## Work to be completed
Filtering the records below, copy only those lines that include the word "Pmmn".

## Listed entries
## α-Si3N4, (0001) biaxial strain, ε∥ = +1%, ε⊥ = 0
PET-OMat-S (machine-learned potential) results
E_strained − E_unstrained: 3.264 meV atom⁻¹
mean in-plane stress (negative in compression): 4.990 GPa

## ScTeCl, sheet, +2% uniaxial strain along a shortest lattice vector, other dimensions held
DFT (r2SCAN) results
electron effective mass m*: 0.88 mₑ

## MgCd2HgSe4 (Cm, #8)
DFT (LDA) results
electron effective mass m*: 0.05 mₑ

## ZrSiO4 (F-43m, #216)
DFT-PBEsol results
remark: without LO-TO splitting
highest-frequency Γ mode without LO–TO splitting: 1045 cm⁻¹
measured: ZrSiO4 (zircon, tetragonal, I41/amd): highest zone-centre phonon = 1008 cm⁻¹ (Raman spectroscopy)

## Cd2CrO4 (I4/mmm, #139)
TPSS results
net magnetic moment μ: 0.28 μB/atom

## SrBPF10 (P-62m)
PET-MAD-S 1.6 (machine-learned potential) results
remark: without LO-TO splitting
highest-frequency Γ mode without LO–TO splitting: 1111 cm⁻¹

## WSSe, sheet
revPBE results
remark: doubtful
electron affinity χ: 3.32 eV

## CaLa2CrO6 (R-3, #148)
DFT-PBEsol results
unit cell dimension a: 5.783 Å
unit-cell parameter c: 13.39 Å
ρ_calc: 5.985 g/cc
average nearest-neighbor distance: 2.039 Å

## Pd3Sn (Pmmn, #59), in the Ag3Sn lattice
DFT (LDA) results
DOS within ~0.2 eV of EF: 0.447 states/eV per atom

## Ru2GeSi (P21), -1% biaxial strain in the (001) plane
SevenNet-l3i5+D3(BJ) (machine-learned potential) results
cell volume per atom: 13.4 Å³/atom

## GaAlO3 (R3c)
DFT-PBEsol results
cell volume per atom: 9.1 Å³/atom

## Li3Ag (I4/mmm, #139)
PBE+D3(BJ) results
ΔEf: -0.16 eV atom⁻¹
## YScN2 in P4/mmm
DFT-r2SCAN results
remark: doubtful: it includes the strain energy of another functional's geometry
formation enthalpy: -2.0 eV atom⁻¹

## Al5InAs5P in Cm
DFT-PBE results
remark: doubtful: it includes the strain energy of another functional's geometry
formation enthalpy: -0.5 eV atom⁻¹

## Li2MgAg3 in P-3m1
DFT-PBE results
formation enthalpy: -0.2 eV atom⁻¹

## Sn3GeSe8 in P-3m1
r²SCAN+rVV10 results
remark: doubtful: it includes the strain energy of another functional's geometry
formation enthalpy: -0.4 eV atom⁻¹

## As2Te3 (diarsenic tritelluride), 2D form
PET-OMAD-S (machine-learned potential) results
formation enthalpy: 0.1 eV atom⁻¹

## chalcopyrite BeSiAs2 in I-42d
LAK results
remark: doubtful: it includes the strain energy of another functional's geometry
formation enthalpy: -0.2 eV atom⁻¹

## Al3Co in Pm-3m
MS2 results
remark: doubtful: it includes the strain energy of another functional's geometry
formation enthalpy: -0.2 eV atom⁻¹
expt.: Al3Co (phase not stated): formation enthalpy = -36.4 kcal/mol (298 K)

## ZrCuSiAs in P4/nmm
DFT-PBE results
remark: doubtful: it includes the strain energy of another functional's geometry
formation enthalpy: -0.6 eV atom⁻¹

## HfTa2NbC4 in C2/m
DFT-r2SCAN results
formation enthalpy: -0.9 eV atom⁻¹

## Ta2PdS6 in C2/m, 2D form, 1 layer
PBE+D3(BJ) results
formation enthalpy: -0.9 eV atom⁻¹

## BaSc2B2O7 in R32
DFT-PBE results
formation enthalpy: -3.0 eV atom⁻¹

## Pt4NiSi5 in P3m1
optB88-vdW results
formation enthalpy: -0.4 eV atom⁻¹

## Ge2SnN4 in Pm
PET-OMAD-S (machine-learned potential) results
formation enthalpy: 0.0 eV atom⁻¹

## Mg2BeB2O6 in Pnn2
DFT-PBEsol results
formation enthalpy: -2.6 eV atom⁻¹

## Na2Li2B2O5 in P1
DFT-PBE results
formation enthalpy: -2.2 eV atom⁻¹

## Nb2Rh5Cu2Al5 in P4mm
DFT-r2SCAN results
remark: doubtful: it includes the strain energy of another functional's geometry
formation enthalpy: -0.7 eV atom⁻¹

## ScAlO3 (scandium orthoaluminate) in C2/m
DFT-PBE results
formation enthalpy: -3.3 eV atom⁻¹

## MgSiP2 (magnesium silicon diphosphide) in Pna2_1
DFT-PBE results
formation enthalpy: -0.4 eV atom⁻¹

## WCrGe2Si2 in Amm2
DFT-PBEsol results
remark: doubtful: it includes the strain energy of another functional's geometry
formation enthalpy: -0.2 eV atom⁻¹

## LuTaO4 (lutetium orthotantalate) in P2/c
DFT-r2SCAN results
remark: doubtful: it includes the strain energy of another functional's geometry
formation enthalpy: -3.5 eV atom⁻¹

## Cu2In2HfSnO8 in Imm2
vdW-DF-cx results
remark: doubtful: it includes the strain energy of another functional's geometry
formation enthalpy: -1.7 eV atom⁻¹

## Ge2Sb2Se2TeS2 in Cm
DFT-r2SCAN results
remark: doubtful: it includes the strain energy of another functional's geometry
formation enthalpy: -0.1 eV atom⁻¹

## cubic caesium lead bromide in Pm-3m
DFT-r2SCAN results
formation enthalpy: -1.6 eV atom⁻¹

## TiCrI6 in R3, 2D form, 1 layer
PBE+D3(BJ) results
formation enthalpy: -0.8 eV atom⁻¹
| crystal | method | remark | log10 k_uni (s⁻¹) in the high-pressure limit at 200 °C | log10 k_uni (s⁻¹) in the high-pressure limit at 300 °C | log10 k_uni (s⁻¹) in the high-pressure limit at 400 °C |
|---|---|---|---|---|---|
| gas-phase reaction Zn(OMe)2 → ZnH(OMe) + HCHO | transition-state theory on r2SCAN-D4//PBE0-D3(BJ) | not checked against measurements | -3.3 | -0.4 | 1.6 |
| gas-phase reaction Zn(iPr)2 → ZnH(iPr) + propene | transition-state theory on r2SCAN-D4//PBE0-D3(BJ) | not checked against measurements | -5.5 | -2.2 | 0.1 |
Q: What does PBE+D3(BJ) give for the (001) face of bismuth antimonide (BiSb) in P2/m, no. 10 (19.2 Å slab)?
A: The theoretical band gap is 0.0 eV.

Calculated properties

PET-OMAD-S (machine-learned potential) run on Ga2NAs (space group P3m1), (11-20) slab, film thickness 3.6 Å finished: surface formation energy = 0.16 J/m^2
LDA run on rock-salt InN (space group Fm-3m), (001) surface, 4.7 Å film (remark: doubtful: it includes the strain energy of another functional's geometry) finished: surface formation energy = 1.12 J/m^2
Simulation summary

Compound & Space group & Theory & Remark & Magnetization M [Bohr magnetons per atom] \\
\hline
LiMnO4P & Cc, #9 & r2SCAN+U & - & 0.00 \\
MnNi18O20 & I4/mmm, #139 & r2SCAN+U & - & 0.08 \\
Ce2H2Pb & I4/mmm, #139 & r²SCAN & - & 0.00 \\
Sc2Ir6C & Fm-3m & r²SCAN & - & 0.00 \\
Au8Sr3 & Immm, #71 & r²SCAN & - & 0.00 \\
AgRh2S4 & Fd-3m, #227 & r²SCAN & - & 0.00 \\
InO3V & Pnma, #62 & r2SCAN+U & the magnetic order is undecided & 0.00 \\
Co3Ga2Ge & Cmmm, #65 & r²SCAN & - & 0.32 \\
AlLiOY2 & P4/mmm, #123 & r²SCAN & - & 0.00 \\
AgGaAl4S8 & P-42m & r²SCAN & - & 0.00 \\
Li7W5O16 & P1 & r2SCAN+U+rVV10 & - & 0.00 \\
BaRhSn & P21/c & r²SCAN & - & 0.00 \\
C2Hf4O & C2/m, #12 & r²SCAN & - & 0.00 \\
RbNiAs & C2/m & r²SCAN & - & 0.00 \\
B2CoFe & Pmn21, #31 & r²SCAN & - & 0.33 \\
In8Mg & I4/mmm, #139 & r²SCAN & - & 0.00 \\
PbMgGa2N4 & I-42m & r²SCAN & - & 0.00 \\
Ba4Fe4O11 & P1, #1 & r²SCAN & - & 0.00 \\
GaHf3N2 & P63/mmc & r²SCAN & - & 0.00 \\
BaInPd2 & Pmmn, #59 & LDA & - & 0.00 \\
α-FeC2O4·2H2O & - & r²SCAN & the magnetic order is undecided & 0.31 \\
CaRu2GeN & Cmcm & r²SCAN & - & 0.00 \\
AuBiLi3 & P21/m, #11 & r²SCAN & - & 0.00 \\
ScSiY & I4/mmm, #139 & r²SCAN & - & 0.28 \\
NOZr3 & R-3, #148 & r²SCAN & - & 0.00 \\
MnO4Pr & I41/amd, #141 & r²SCAN & 4f moments left out & 0.00 \\
As4HgMgSi2 & I-4, #82 & r2SCAN+rVV10 & - & 0.00 \\
Ga2SeS & P-3m1 & r2SCAN+rVV10 & - & 0.00 \\
Ca2GaGeN & P21/m, #11 & r²SCAN & the magnetic order is undecided & 0.05 \\
CdMn3Pd12 & P4/mmm, #123 & r²SCAN & the magnetic order is undecided & 0.00 \\
ClCoTm & P-3m1, #164 & r2SCAN+rVV10 & 4f moments left out; the magnetic order is undecided & 0.36 \\
ZrTiCu & I4mm & r²SCAN & - & 0.00 \\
Computed values

Q: What does r2SCAN+D3(BJ)-ATM give for trigonal Ga8Se5S3 [P3m1]?
A: The me* is 0.22 m₀.

Task: estimate the DFT (LDA) result for orthorhombic Cu2CoSnSe4 [Fmm2] (+2.25% shear strain between [100] and [010]).
Answer: magnetization M 0.00 μB/atom

Task: estimate the DFT-r2SCAN result for tetragonal KSrZrNbO6 [P4/nmm].
Answer: calculated minimum direct band gap 1.393 eV

Task: estimate the DFT-PBE result for CaGaSnH [P3m1] (remark: without LO-TO splitting).
Answer: maximum zone-center phonon frequency (no LO-TO splitting) 1222 cm^-1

## Solution to this task
## Pd3Sn (Pmmn, #59), in the Ag3Sn lattice
BaInPd2 & Pmmn, #59 & LDA & - & 0.00 \\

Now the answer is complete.